From then on, the sentence is copiable. It calls for the copy. The monumental (lapidary gnomism) is turned, collapsed into its practical joke: the copy (see copies of Venus de Milo, the Eiffel Tower). The sentence plays at eternity: the sentence of tomorrow, of forever, infinitely copiable. Flaubert knew it; he copied this sentence for his niece: “To his niece Caroline: ‘It is to obey you, my Loulou, that I have sent you the first sentence of Bouvard et Pécuchet. But, since you describe it or rather dignify it with the name of relic, and since false ones must never be worshiped, know that you do not possess the true (sentence). Here it is: “As the temperature had climbed to thirty-three degrees, Bourdon Boulevard was absolutely deserted.”’ (1874)”46
Disconnectable, copiable, the sentence is a parody of itself. Moreover, here, through connotation, it constitutes a parody of scientific discourse (33 degrees). This parody of the scientific serves here as emblem for the whole book (as parodic variations on the discourse of scientific popularization). It is already a bit like Bouvard and Pécuchet were saying this sentence. Ensuring an emblematic, diagrammatic, and inaugural function, it provides and establishes the tone. It recalls the function of the prelude, or the proem, when the rhapsodist tries out a passage before really beginning.
3. Ellipsis and Catalysis
Let us proceed in approaching the sentence object. Proust will be very helpful to us here. Let us read what he says about Balzac’s sentence—which he clearly saw transgressing the nature of the sentence—and then we will compare a contrario our sentence from Flaubert: “Not conceiving of the sentence as made of a special substance from which must be eliminated and no longer be recognizable all that forms the subject of conversation, of knowledge, etc., he adds to each word the notion that he has of it, the thought that it inspires in him. If he speaks of an artist, immediately he says all he knows, through simple apposition.”47
In other words, Balzac catalyzes: he saturates (even though the sentence—as we know through Chomsky—is not saturatable). His mode of catalysis is apposition (Proust practices comparison). “Idle chatter” returns to the register of speech (in contrast to the sentence, writing).
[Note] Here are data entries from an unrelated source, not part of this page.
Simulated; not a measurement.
{"formula": "ScAlO3", "space_group": "Pnma", "property": "infrared spectrum", "method": {"name": "r²SCAN, from the harmonic vibrations at Γ and the Born charges", "program": "dft", "known_error": "In our tests of r²SCAN on 200 measured infrared and Raman lines of 41 crystals, half of the frequencies were within 1.6% and nine in ten within 7%, soft ones worst, but no intensity was compared with a measurement."}, "notes": ["By symmetry, the optical modes are 7Ag + 5B1g + 7B2g + 5B3g, seen in Raman spectra alone; 9B1u + 7B2u + 9B3u, seen in infrared spectra alone; and 8Au, seen in neither.", "The lines are at their harmonic, transverse frequencies. Stability away from Γ wasn't calculated. Only some are described one by one, mostly the strongest. Intensities are areas, averaged over directions and for a mole of the formula as it's written. A relative one has the largest as 100, and is null where symmetry forbids the line. Brackets give the direction of the field that is absorbed. Only the main shares of the kinetic energy are given. A line with no motion named may still stretch bonds.", "The remaining notes are on the crystal's structure and ground state.", "The gap in r²SCAN is typically 20 to 30% too narrow, by our tests."], "caution": "Some of these results are doubtful; see the notes after them.", "values": {"infrared_active_lines": 25, "strongest_line_cm-1": 512, "its_intensity_km_per_mol": 688, "total_intensity_km_per_mol": 4799, "highest_polar_longitudinal_frequency_cm-1": 811, "lines": [{"frequency_cm-1": 151, "symmetry": "Au", "relative_intensity": null, "raman_active": false, "kinetic_energy": "Sc 47%, O 41%"}, {"frequency_cm-1": 206, "symmetry": "B2u (∥ b)", "relative_intensity": 53, "raman_active": false, "kinetic_energy": "O 67%, Sc 23%"}, {"frequency_cm-1": 267, "symmetry": "B1u (∥ c)", "relative_intensity": 87, "raman_active": false, "kinetic_energy": "Sc 48%, O 45%"}, {"frequency_cm-1": 313, "symmetry": "B3u (∥ a)", "relative_intensity": 76, "raman_active": false, "kinetic_energy": "Sc 47%, O 40%"}, {"frequency_cm-1": 426, "symmetry": "B2u (∥ b)", "relative_intensity": 51, "raman_active": false, "kinetic_energy": "Al 79%, O 19%", "motion": "stretches Al–O"}, {"frequency_cm-1": 460, "symmetry": "B3u (∥ a)", "relative_intensity": 71, "raman_active": false, "kinetic_energy": "Al 54%, O 46%", "motion": "stretches Al–O"}, {"frequency_cm-1": 462, "symmetry": "B2u (∥ b)", "relative_intensity": 59, "raman_active": false, "kinetic_energy": "O 64%, Al 29%", "motion": "stretches Al–O"}, {"frequency_cm-1": 486, "symmetry": "B3u (∥ a)", "relative_intensity": 53, "raman_active": false, "kinetic_energy": "O 63%, Al 24%"}, {"frequency_cm-1": 512, "symmetry": "B1u (∥ c)", "relative_intensity": 100, "raman_active": false, "kinetic_energy": "O 55%, Al 36%", "motion": "stretches Al–O"}, {"frequency_cm-1": 728, "symmetry": "B3g", "relative_intensity": null, "raman_active": true, "kinetic_energy": "O 100%", "motion": "stretches Al–O"}], "all_absorbing_lines_cm-1": [206, 214, 236, 267, 289, 313, 352, 402, 409, 423, 426, 460, 462, 464, 486, 507, 512, 553, 590, 627, 631, 632, 653, 696, 698], "their_relative_intensities": [53, 4, 7, 87, 21, 76, 0, 11, 3, 5, 51, 71, 59, 28, 53, 18, 100, 2, 16, 0, 9, 2, 10, 1, 8]}, "structure": {"cell": {"a": 5.223, "b": 7.211, "c": 4.928}, "sites": [["Sc", "4c", 0.0695, 0.25, 0.4783], ["Al", "4a", 0, 0, 0], ["O", "4c", 0.4555, 0.25, 0.6208], ["O", "8d", 0.1948, 0.5617, 0.6916]], "relaxed_in": "r²SCAN", "starting_structure": "a measured one from the Crystallography Open Database"}, "ground_state": {"method": "r²SCAN", "program": "dft", "energy_above_hull_meV_per_atom": 14, "magnetic_order": "none"}, "notes_on_the_results": {"notes": ["The second strongest line, at 267 cm⁻¹, is 87% as strong as the strongest, so a small error could make them change places.", "The Born charges, as means over directions and each element's atoms, are 3.83 for Sc, 2.98 for Al and −2.27 for O."]}, "run_times": {"this_property": ["r²SCAN DFPT Γ-point phonons, permittivity and Born charges with their ground state (20 atoms, 72 k-points): 5.1 min on 16 vCPUs (Intel Xeon)."]}}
What one reactant deposits otherwise is named at about that share, and etching is a net loss of the metal. Such rates assume an endless supply of gas. Self-limited growth needn't be saturated, since the cycle may clear the residues that stop a reactant by itself: in one such cycle, a tenfold dose of Al(CH3)3 gave 2 to 7 times as much Al at 300 to 500 °C. A window is where growth is self-limited, the metal's share of the deposit is within 9 at.% of the film's, the precursor doesn't go on depositing with its residues, and no foreign solid is named. One is named only if it's favoured at the end of every dose (in unlimited growth, of the precursor's), among the elements and the incomplete set of compounds, nearly all binary, that were calculated. The face also has to hold over one atom a nm² of each of its foreign elements, even if only in whole ligands, so a solid may be favoured within a window too. Of several, the one that gains most for each of its atoms is named, though another may be more stable. That test can rest on a trace of adatoms, whose chemical potential is numerically unsure by 0.3 eV or more, and which may be far too few for that solid to grow. All four functionals put every checked deposition from a halide, a carbonyl or RuO4 too far uphill, by about half of its enthalpy's mean size, so a lack of growth, or etching, may be false even where they agree.", "doubt": "The precursor's carbon has no sink in the model's main runs, so any that stays shuts the face, and limits the growth by assumption. A lack of deposition by the precursor alone, or a window's upper end, is therefore no sign that it's stable. In the other limit, if its carbon can also become graphite with no barrier, which may be too easy, the precursor alone first goes on depositing at 650 °C in rev-vdW-DF2. Only bare C atoms and chains become graphite, so any other fragments can jam the face, and delay that by over 100 K.", "rev-vdW-DF2": {"outcomes": {"50 °C": "no growth of NiAl, with solid AlN favoured", "75 °C": "no growth of NiAl, with solid C favoured", "100 to 200 °C": "no growth of NiAl, with solid AlN favoured", "225 to 300 °C": "no growth of NiAl, with solid AlN favoured; the co-reactant by itself, from the clean face, goes on depositing its own metal", "325 °C": "the cycles deposit an excess of the co-reactant's metal, with solid AlN favoured; the co-reactant by itself, from the clean face, goes on depositing its own metal", "350 °C": "growth, off the film's composition, with solid AlN favoured; the co-reactant by itself, from the clean face, goes on depositing its own metal", "375 °C": "growth, off the film's composition, with solid C favoured; the co-reactant by itself, from the clean face, goes on depositing its own metal", "400 to 425 °C": "the cycles deposit an excess of the co-reactant's metal, off the film's composition, with solid C favoured; the co-reactant by itself, from the clean face, goes on depositing its own metal", "450 °C": "growth, off the film's composition, with solid C favoured; the co-reactant by itself, from the clean face, goes on depositing its own metal", "475 to 500 °C": "growth, off the film's composition; the co-reactant by itself, from the clean face, goes on depositing its own metal", "525 to 575 °C": "the cycles deposit an excess of the co-reactant's metal, off the film's composition; the co-reactant by itself, from the clean face, goes on depositing its own metal", "600 to 650 °C": "the cycles deposit an excess of the co-reactant's metal, off the film's composition"}, "°C": [100, 150, 200, 250, 300, 350, 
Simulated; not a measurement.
{"material": "amorphous SiO₂/largely crystalline HfO₂ with an oxide layer of 50% Al and 50% Mg, at 3.6×10¹⁴ cations/cm²", "family": "thinner and thicker dipole layers between amorphous silica and largely crystalline hafnia", "design": {"dopant": "Mg", "codopant": "Al", "share": 50, "cations": 4}, "added_cations_1e14_per_cm2": {"Al": 1.81, "Mg": 1.81}, "method": "Learned potentials made this structure. NEP89 quenched the two films, and PET-MAD relaxed them, and then, with every mass set to 25 u, melted the middle of the stack at 5000 K, held it at 3200 K for 4.5 ps, cooled it to 1400 K in 9 ps and then to 100 K, and relaxed it. r²SCAN at 500 eV (PAW, Γ point, dipole correction) then relaxed it for up to 12 steps, towards 0.12 eV/Å. Atoms tagged 0 stayed where the potentials put them, and those tagged 2 moved as one body. The undoped stacks' and crystalline oxides' values were calculated beforehand in the DFT code, with the same PAW files. A threshold shift is the vacuum step of a blank, which is the same stack with a layer of HfO₂, less this stack's. The blank's layer has as many cations as this one. What HSE06 adds to the blank is taken from a blank with eight. No cell was tested for whether bonds still join the silica to the hafnia.", "check_against_measurements": "At this dose the method failed its check. With La, Al and Y, mean shifts from the blank were 0.165 V off, where predicting no shift gives 0.166, though the three came out in the measured order. From the stack with no layer, which wasn't the check's zero, they were 0.05 V off. The measured values were interpolated or scaled from other doses, and the other elements and quantities are unchecked at this one. Measured with Al alone, in other stacks: +40 mV for each 10¹⁴/cm² (Suarez-Segovia et al., IEEE Electron Device Letters), and +0.12 V for 0.56 nm of its oxide (Zheng et al., IEEE Transactions on Electron Devices, 2022). Measured with Mg alone, in other stacks: −0.2 V (Ritzenthaler et al., ICICDT 2015) and −0.5 V (Sato et al., VLSI Symposium 2008), both at unknown doses.", "limits": "There is no silicon channel, gate metal or fixed charge, and the layer was put at the interface by hand. The potentials have no explicit long-range electrostatics. PET-MAD's energies favour large dipoles more than r²SCAN's do, so it probably exaggerates differences between layers. The slab's free faces can set its gap. The melt's height is fixed by an assumed volume for each oxide, which the added thickness mostly repeats.", "note": "This is one small glass. Its step scatters from glass to glass by 0.6 to 1.2 V, depending on the layer, so only the mean of many is a prediction. A state's shares are as the DFT code divides it among the atoms, and another division would give other shares.", "zero_of_the_shifts": "The blank only adds HfO₂ to HfO₂, which should shift nothing, yet its vacuum step lies 0.21 ± 0.05 V from that of the stack with no layer, for an unknown cause. So the zero of these shifts is unsure by about that much, and those from the blank were mostly more negative than the measured ones. This layer's mean shift is negative from the blank and positive from the stack with no layer, so the calculation doesn't show which way it moves a threshold.", "threshold_shift_of_all_cells_V": {"mean": -0.054, "standard_error": 0.075, "cells": 126, "mean_from_the_stack_with_no_layer": 0.156}, "r2SCAN": {"vacuum_step_hafnia_less_silica_eV": -1.448, "slab_gap_eV": 4.073, "highest_filled_state_shares": {"O": 0.93, "Si": 0.02, "Hf": 0.04, "Al": 0.01, "Mg": 0.0}, "lowest_empty_state_shares": {"O": 0.41, "Si": 0.0, "Hf": 0.59, "Al": 0.0, "Mg": 0.0}, "threshold_shift_V": 0.105, "largest_force_left_eV_per_angstrom": 0.114, "dopants": {"Al": {"effective_coordination_number": 4.39, "oxygen_bond_angstrom": 1.822, "share_of_its_oxygens_on_Si": 0.67, "share_of_its_oxygens_on_Hf": 0.44}, "Mg": {"effective_coordination_number": 4.45, "oxygen_bond_angstrom": 2.038, "share_of_its_oxygens_on_Si": 0.5, "share_of_its_oxygens_on_Hf": 0.7}}, "Si_O_Si_bridges": 40, "oxygens_on_one_Si": 16, "O_O_bonds": 0}, "structure_from_the_learned_potentials": {"cell_angstrom": [10.5, 10.5, 27.0], "elements": "O O O O O Si Si O Si Si Si O Si Si O O O Si O Si Si O O Si Si Si O O O O O Si O O O O O O O O Si O O O Si O O O O O O O O Si O O O Si Si O Si Si Si O Si O Si O O O O O Hf O O O Hf O Hf O O O O O O O Hf O O O Hf Hf O O O O Hf O O O O O O Hf Hf O Hf O Hf O O Hf O O Hf Hf O O Hf O Hf O Hf O Hf O Hf O O Hf O Hf O O Hf O O O O O O O Hf Hf O Al Mg O O Al Mg O O", "tags": "101011000000111100101101001100010011001110100001010111001011010010110110211222221212112212212221212111111112222111222112211211122212121221211211111111111", "positions_angstrom": [[9.284, 7.503, 9.968], [6.463, 9.793, 5.079], [8.118, 6.39, 12.106], [7.145, 3.904, 5.46], [5.814, 9.618, 14.784], [9.392, 0.797, 8.878], [5.062, 9.721, 5.917], [4.737, 3.018, 6.003], [2.286, 0.317, 5.997], [1.471, 7.931, 7.266], [6.609, 5.971, 8.352], [3.157, 4.156, 7.733], [1.287, 3.105, 13.538], [8.482, 6.214, 10.558], [1.19, 8.078, 8.847], [10.22, 3.247, 13.423], [5.326, 6.929, 7.978], [5.747, 4.28, 6.195], [3.828, 8.184, 10.458], [3.699, 2.698, 7.193], [0.071, 8.508, 9.988], [5.013, 2.618, 11.022], [3.79, 0.089, 5.361], [5.422, 9.504, 16.33], [8.681, 3.822, 6.028], [6.807, 9.943, 8.346], [10.051, 10.03, 9.68], [2.861, 10.206, 14.078], [4.597, 8.189, 5.807], [6.177, 4.528, 7.746], [0.676, 4.201, 8.372], [3.991, 1.943, 9.952], [8.748, 3.639, 7.648], [8.982, 10.395, 5.14], [1.635, 2.13, 14.94], [6.939, 6.037, 9.927], [1.889, 9.407, 6.708], [8.011, 6.479, 7.631], [9.752, 2.228, 9.578], [7.758, 0.672, 8.857], [2.192, 4.274, 9.075], [4.516, 2.015, 8.412], [2.041, 4.516, 13.685], [9.978, 0.842, 7.356], [9.97, 1.032, 5.74], [5.452, 10.163, 7.456], [8.366, 7.775, 5.317], [2.611, 2.881, 9.915], [2.732, 6.909, 7.013], [1.009, 8.202, 11.258], [0.962, 0.732, 5.132], [2.205, 2.029, 12.679], [3.994, 0.349, 10.372], [2.865, 1.304, 14.017], [9.45, 2.54, 5.381], [2.49, 1.681, 6.87], [5.404, 9.381, 12.181], [7.912, 9.303, 5.658], [4.814, 9.426, 10.643], [6.168, 9.304, 9.696], [9.066, 6.73, 6.372], [6.498, 9.862, 13.312], [4.341, 6.862, 6.668], [4.889, 5.607, 5.763], [3.268, 5.577, 13.53], [9.337, 5.275, 5.69], [9.721, 3.742, 8.949], [6.647, 0.981, 13.103], [0.046, 7.358, 6.702], [2.358, 5.594, 9.996], [9.23, 4.823, 10.076], [7.828, 9.237, 7.292], [9.593, 9.39, 20.381], [9.249, 5.872, 18.201], [0.373, 8.889, 14.271], [0.206, 0.64, 20.102], [6.924, 7.639, 21.472], [5.773, 2.389, 21.911], [4.334, 2.388, 20.392], [2.965, 9.381, 21.854], [6.973, 2.272, 17.446], [0.521, 5.89, 21.917], [9.528, 3.688, 16.111], [5.774, 5.893, 21.911], [3.521, 6.465, 14.89], [9.423, 2.301, 18.252], [6.925, 4.14, 21.477], [2.964, 5.884, 21.865], [1.22, 0.254, 16.949], [0.206, 4.138, 20.105], [9.59, 2.39, 20.384], [10.416, 9.282, 16.153], [2.928, 0.638, 19.906], [5.454, 4.138, 20.095], [2.965, 2.38, 21.87], [4.795, 7.984, 16.548], [9.592, 5.89, 20.38], [4.172, 2.382, 18.271], [0.521, 2.387, 21.921], [6.56, 6.633, 14.398], [1.846, 5.847, 17.588], [1.742, 2.662, 17.69], [6.822, 6.071, 17.464], [5.618, 2.653, 12.849], [2.213, 8.328, 14.226], [4.539, 0.397, 16.558], [8.04, 0.631, 17.787], [5.455, 7.636, 20.086], [4.336, 5.886, 20.391], [2.931, 7.626, 19.906], [8.212, 2.393, 21.849], [8.175, 7.502, 17.777], [1.83, 8.283, 16.239], [4.284, 5.926, 18.266], [1.673, 7.635, 21.491], [1.672, 4.135, 21.497], [8.181, 4.14, 19.892], [9.292, 0.574, 16.165], [5.498, 5.894, 15.93], [8.181, 0.644, 19.892], [6.922, 0.64, 21.475], [3.607, 9.383, 18.376], [2.977, 0.736, 17.855], [8.212, 9.39, 21.842], [3.003, 4.292, 17.787], [2.69, 6.855, 12.641], [8.68, 4.289, 14.281], [2.929, 4.127, 19.913], [0.522, 9.387, 21.918], [4.338, 9.386, 20.383], [7.065, 4.296, 15.743], [1.674, 0.636, 21.493], [4.358, 4.201, 16.258], [0.209, 7.64, 20.097], [8.089, 4.141, 17.525], [5.774, 9.39, 21.905], [8.213, 5.893, 21.844], [9.37, 9.302, 18.195], [8.183, 7.637, 19.89], [6.732, 9.586, 17.351], [9.289, 6.058, 14.372], [5.452, 0.64, 20.09], [0.2, 2.085, 16.629], [3.043, 7.479, 17.738], [7.13, 3.903, 13.001], [8.202, 7.434, 14.128], [5.234, 2.41, 16.472], [8.766, 8.049, 15.925], [4.295, 2.017, 14.325], [2.434, 7.191, 10.81], [6.348, 5.736, 12.604], [4.611, 4.848, 13.003], [7.834, 8.972, 13.349]]}, "structure_after_r2SCAN": {"cell_angstrom": [10.5, 10.5, 27.0], "elements": "O O O O O Si Si O Si Si Si O Si Si O O O Si O Si Si O O Si Si Si O O O O O Si O O O O O O O O Si O O O Si O O O O O O O O Si O O O Si Si O Si Si Si O Si O Si O O O O O Hf O O O Hf O Hf O O O O O O O Hf O O O Hf Hf O O O O Hf O O O O O O Hf Hf O Hf O Hf O O Hf O O Hf Hf O O Hf O Hf O Hf O Hf O Hf O O Hf O Hf O O Hf O O O O O O O Hf Hf O Al Mg O O Al Mg O O", "tags": "101011000000111100101101001100010011001110100001010111001011010010110110211222221212112212212221212111111112222111222112211211122212121221211211111111111", "positions_angstrom": [[9.349, 7.523, 9.936], [6.463, 9.793, 5.079], [8.168, 6.385, 12.014], [7.145, 3.904, 5.46], [5.936, 9.515, 14.596], [9.401, 0.8, 8.879], [5.062, 9.721, 5.917], [4.737, 3.018, 6.003], [2.286, 0.317, 5.997], [1.471, 7.931, 7.266], [6.609, 5.971, 8.352], [3.157, 4.156, 7.733], [1.215, 2.885, 13.138], [8.537, 6.229, 10.481], [1.245, 8.051, 8.879], [10.16, 3.082, 12.981], [5.326, 6.929, 7.978], [5.747, 4.28, 6.195], [3.841, 8.114, 10.319], [3.699, 2.698, 7.193], [0.118, 8.543, 10.006], [4.924, 2.493, 10.976], [3.79, 0.089, 5.361], [5.312, 9.249, 16.036], [8.681, 3.822, 6.028], [6.807, 9.943, 8.346], [10.106, 10.048, 9.676], [2.693, 9.987, 13.705], [4.597, 8.189, 5.807], [6.177, 4.528, 7.746], [0.676, 4.201, 8.372], [3.901, 1.862, 9.9], [8.748, 3.639, 7.648], [8.982, 10.395, 5.14], [1.519, 1.923, 14.544], [6.948, 6.034, 9.929], [1.889, 9.407, 6.708], [8.011, 6.479, 7.631], [9.761, 2.228, 9.578], [7.771, 0.658, 8.874], [2.181, 4.228, 9.039], [4.516, 2.015, 8.412], [1.992, 4.282, 13.283], [9.978, 0.842, 7.356], [9.97, 1.032, 5.74], [5.452, 10.163, 7.456], [8.366, 7.775, 5.317], [2.542, 2.817, 9.847], [2.732, 6.909, 7.013], [1.08, 8.215, 11.28], [0.962, 0.732, 5.132], [2.122, 1.789, 12.297], [3.877, 0.256, 10.225], [2.768, 1.084, 13.647], [9.45, 2.54, 5.381], [2.49, 1.681, 6.87], [5.297, 9.417, 12.078], [7.912, 9.303, 5.658], [4.768, 9.392, 10.543], [6.17, 9.276, 9.67], [9.066, 6.73, 6.372], [6.523, 9.796, 13.109], [4.341, 6.862, 6.668], [4.889, 5.607, 5.763], [3.188, 5.374, 13.299], [9.337, 5.275, 5.69], [9.73, 3.726, 8.932], [6.715, 0.923, 12.961], [0.046, 7.358, 6.702], [2.369, 5.549, 9.918], [9.252, 4.836, 10.03], [7.828, 9.237, 7.292], [9.408, 9.108, 19.943], [9.068, 5.605, 17.769], [0.068, 8.787, 13.864], [0.021, 0.358, 19.663], [6.74, 7.358, 21.034], [5.588, 2.108, 21.473], [4.149, 2.106, 19.954], [2.78, 9.1, 21.416], [6.809, 2.021, 17.03], [0.336, 5.608, 21.479], [9.381, 3.429, 15.692], [5.589, 5.611, 21.473], [3.366, 6.181, 14.698], [9.263, 2.023, 17.828], [6.74, 3.859, 21.039], [2.779, 5.603, 21.427], [1.042, 0.009, 16.52], [0.022, 3.856, 19.666], [9.406, 2.108, 19.946], [10.21, 9.051, 15.794], [2.743, 0.356, 19.468], [5.269, 3.856, 19.657], [2.78, 2.098, 21.432], [4.697, 7.733, 16.138], [9.407, 5.608, 19.942], [3.991, 2.095, 17.851], [0.337, 2.105, 21.483], [6.487, 6.477, 14.037], [1.682, 5.566, 17.122], [1.57, 2.397, 17.282], [6.669, 5.746, 17.019], [5.658, 2.574, 12.727], [1.874, 8.183, 13.73], [4.378, 0.106, 16.201], [7.869, 0.385, 17.371], [5.27, 7.354, 19.648], [4.151, 5.604, 19.953], [2.746, 7.344, 19.467], [8.027, 2.112, 21.411], [7.968, 7.229, 17.36], [1.602, 8.033, 15.748], [4.112, 5.66, 17.824], [1.488, 7.353, 21.052], [1.487, 3.853, 21.059], [7.996, 3.858, 19.454], [9.106, 0.336, 15.757], [5.365, 5.608, 15.458], [7.996, 0.362, 19.454], [6.737, 0.359, 21.036], [3.383, 9.083, 17.931], [2.789, 0.455, 17.437], [8.028, 9.109, 21.404], [2.845, 4.023, 17.346], [2.673, 6.658, 12.394], [8.648, 4.142, 13.875], [2.744, 3.846, 19.475], [0.338, 9.106, 21.48], [4.153, 9.104, 19.945], [6.927, 4.006, 15.232], [1.489, 0.354, 21.054], [4.242, 3.894, 15.86], [0.024, 7.359, 19.658], [7.92, 3.888, 17.067], [5.589, 9.108, 21.466], [8.028, 5.612, 21.406], [9.215, 9.03, 17.782], [7.998, 7.356, 19.451], [6.55, 9.296, 17.145], [9.27, 5.882, 14.16], [5.267, 0.358, 19.652], [0.038, 1.831, 16.216], [2.881, 7.19, 17.216], [7.148, 3.855, 12.517], [8.147, 7.259, 13.749], [5.052, 2.097, 16.103], [8.551, 7.846, 15.548], [4.191, 1.77, 14.008], [2.443, 7.148, 10.629], [6.299, 5.647, 12.226], [4.616, 4.712, 12.894], [7.799, 8.845, 12.996]]}, "run_times": ["melt and quench of 2 cells with the learned potential PET-MAD, 64 runs (153 atoms): 1,910 to 5,342 s each on 4 vCPUs (AMD EPYC, Intel Xeon).", "r²SCAN relaxation, 128 runs (153 atoms): 105 to 599 s each on 16 vCPUs (AMD EPYC, Intel Xeon).", "HSE06 single point, 3 runs (153 atoms): 315 to 392 s each on 16 vCPUs (AMD EPYC)."]}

Flaubert practices the ellipsis (“special substance”). He does not appose. He makes causality dominate (“as,” “considering them stupid,” sentence no. 6), from which he makes the very armature of the sentence (conforming to the ideology of the ratio). For him, the sentence is like an object, a microsystem having its internal hierarchy (as opposed to Balzac, who accumulates multiple incidents). All logic must be contained in the sentence. The sentence is a logical envelope (its origin, its matrix is very much the proposition: a logical notion, not a grammatical one).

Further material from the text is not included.